In spite, however, of his great and unexpected success, there are traces of weariness in Bunsen's letters of that time, which show that he was longing for more congenial work. “O, how I hate and detest diplomatic life!” he wrote to his wife; “and how [pg 368] little true intellectuality is there in the high society here as soon as you cease to speak of English national subjects and interests; and the eternal hurricanes, whirling, urging, rushing, in this monster of a town! Even with you and the children life would become oppressive under the diplomatic burden. I can pray for our country life, but I cannot pray for a London life, although I dare not pray against it, if it must be.”

Bunsen's observations of character amidst the distractions of his London season are very interesting and striking, particularly at this distance of time. He writes:—

“Mr. Gladstone has been invited to become one of the trustees of the Jerusalem Fund. He is beset with scruples; his heart is with us, but his mind is entangled in a narrow system. He awaits salvation from another code, and by wholly different ways from myself. Yesterday morning I had a letter from him of twenty-four pages, to which I replied early this morning by eight.
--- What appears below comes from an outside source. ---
Pr$_{4}$B$_{4}$O$_{11}$F$_{2}$ (space group C2/c, no. 15) / ML-r²SCAN / Poisson ratio 0.295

formula; symmetry; functional; result
C12H16YN4O4; P21/c; ML-r2SCAN+rVV10; transverse sound speed 2.22 km/s
Cs2Ce2S5; Cmce; ML-r2SCAN+rVV10 shifted to the HSE06 gap; refractive index at 589 nm (along c) 3.03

“The Bishop of London constantly rises in my estimation. He has replied admirably to Mr. Gladstone, closing with the words, ‘My dear sir, my intention is not to limit and restrict the Church of Christ, but to enlarge it.’ ”

A letter from Sir Robert Peel, too, must here be quoted in full:—

“Whitehall, October 10, 1841.

“My dear Mr. Bunsen,—My note merely conveyed a request that you would be good enough to meet Mr. Cornelius at dinner on Friday last.

“I assure you that I have been amply repaid for any attention I may have shown to that distinguished artist, in the personal satisfaction I have had in the opportunity of making his acquaintance. He is one of a noble people distinguished in every art of war and peace. The union and patriotism of that people, spread over the centre of Europe, will contribute the surest guarantee for the peace of the world, and the most powerful check upon the spread of all pernicious doctrines injurious [pg 369] to the cause of religion and order, and that liberty which respects the rights of others.